• **Instructions for the task**:
Use the review of "Love! Valour! Compassion!" to answer these questions.
1. How many gay New Yorkers come together at the country getaway in the play?
2. What kind of house does Gregory live in?
3. Which character does Jason Alexander play?

• **Supplied passage**:
“LOVE! VALOUR! COMPASSION!”
Bucolic Bonding
Amos Lassen
Terrence McNally’s successful Broadway hit “Love! Valour! Compassion”, a tenderhearted, bittersweet play about eight gay New Yorkers who come together at a country getaway to reminisce, tell stories and discuss their fears about the issues of the day—gay marriage, AIDS and life in general. This is a funny and touching movie and shows that male bonding can be a beautiful thing.
Gregory (Stephen Bogardus) is a middle-aged dancer and journal writer living in a beautiful Victorian mansion in the country. He invites his friends to come up on holiday weekends. He shares his house and his life with his companion, a blind man who loves to work in the garden. His group of friends is a menagerie (like all of us). There is Arthur, an accountant and John, a composer from England who brings Randy, a Hispanic dancer who exudes sensuality. There is Buzz (Jason Alexander of “Seinfeld” fame) who worships Broadway and musical comedy. Later John’s twin brother arrives from England and joins them. He is dying from the specter of AIDS and Buzz, who is HIV positive take it upon themselves to teach the others about loneliness and compassion.

• **Data segment**:
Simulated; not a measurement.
{"formula": "KCu(SO4)2", "space_group": "C2/m", "property": "effective masses", "method": {"name": "r²SCAN without spin–orbit coupling or phonons, as the bare bands' conductivity masses, averaged over each edge's carriers at 300 K", "program": "The DFT code and BoltzTraP2 26.3.1"}, "notes": ["A carrier's mass is the harmonic mean over directions.", "The distance to the next band is the least at one k-point, among the states within 0.1 eV of the edge.", "Values are capped at 50 mₑ. A heavier mass is only rough, and the interpolation's noise can make it far too light.", "Coordinates of k are in the reciprocal axes of the conventional cell.", "The remaining notes are on the crystal's structure and ground state.", "In our tests on oxides and fluorides of Cu or Ag that is beyond divalent, the gap in r²SCAN was typically 45 to 65% narrower than HSE06's, which may itself be too wide."], "caution": "Some of these results are doubtful; see the notes after them.", "values": {"electron_mass_mₑ": 3.9, "electron_masses_by_direction_mₑ": {"along b": 1.3, "at 13° from a": "over 50", "at 13° from the normal to the ab plane": "over 50"}, "electron_density_of_states_mass_mₑ": 13, "effective_density_of_conduction_states_at_300_K_per_cm3": 1.1e+21, "conduction_bottom_at": "near k = (0, 0.48, 0)", "distance_to_the_next_conduction_band_eV": "over 5", "hole_mass_mₑ": 3.0, "hole_masses_by_direction_mₑ": {"along b": 1.0, "at 11° from a": "over 50", "at 11° from the normal to the ab plane": "over 50"}, "hole_density_of_states_mass_mₑ": 10, "effective_density_of_valence_states_at_300_K_per_cm3": 8.1e+20, "valence_top_at": "zone-boundary point k = (1, 0, 0)", "distance_to_the_next_valence_band_eV": 0.22}, "structure": {"cell": {"a": 10.653, "b": 4.93, "c": 7.125, "beta": 120.16}, "sites": [["K", "2a", 0, 0, 0], ["Cu", "2d", 0, 0.5, 0.5], ["S", "4i", 0.192, 0, 0.6566], ["O", "4i", 0.1652, 0, 0.438], ["O", "4i", 0.3421, 0, 0.8289], ["O", "8j", 0.1215, 0.2455, 0.6992]], "relaxed_in": "r²SCAN", "starting_structure": "a calculated one, made by putting other elements into a structure from the Materials Project or the Crystallography Open Database and relaxing it with the learned potential PET-OMat"}, "ground_state": {"method": "r²SCAN", "program": "dft", "energy_above_hull_meV_per_atom": 46, "magnetic_order": "none"}, "notes_on_the_results": {"notes": ["Electrons, whose edge lies at a point near k = (0, 0.48, 0): 1.33 mₑ along b, 110 at 13° from a and 810 at 13° from the normal to the ab plane, with a harmonic mean of 3.94. Their density-of-states mass, with all bands and valleys, is 12.6 mₑ. At the edge's own wavevector, the next band lies 7.32 eV higher. Among the states within 0.1 eV of the edge, that vertical distance falls to about 6.81 eV.", "Holes, whose edge lies at the zone-boundary point k = (1, 0, 0): 1.00 mₑ along b, 85 at 11° from a and 200 at 11° from the normal to the ab plane, with a harmonic mean of 2.96. Their density-of-states mass, with all bands and valleys, is 10.2 mₑ. At the edge's own wavevector, the next band lies 0.41 eV lower. Among the states within 0.1 eV of the edge, that vertical distance falls to about 0.22 eV.", "The gap of these bands, 0.69 eV, is well under HSE06's with spin–orbit coupling, 1.77, but HSE06 can overstate the gaps of such compounds, so either may be the nearer.", "The remaining notes are on the crystal's structure and ground state.", "Another structure of this formula, one from OQMD in space group P-1, lies 10 meV per atom below the crystal."], "on_the_method": {"known_error": "We have no test on bands as narrow as its electrons', whose masses depend strongly on the functional, and whose real carriers often hop as small polarons."}}, "run_times": {"this_property": ["r²SCAN single point with band energies, 4 runs (12 atoms, 160 k-points): from 6 s (bands at 296 k-points) to 34 s (bands at 320 k-points) on 16 vCPUs, summing to 55 s.", "r²SCAN single point with band energies (12 atoms, 160 k-points, bands at 1 k-point): 14 s on 4 vCPUs (Intel Xeon).", "BoltzTraP2, band interpolation and Boltzmann transport (12 atoms, 5 bands, 362 irreducible k-points): 6 s on 4 vCPUs (AMD EPYC).", "Together these used 16 vCPU-minutes."]}}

• **Completed exercise**:
1. Eight gay New Yorkers come together there.
2. He lives in a beautiful Victorian mansion in the country.
3. Jason Alexander plays Buzz.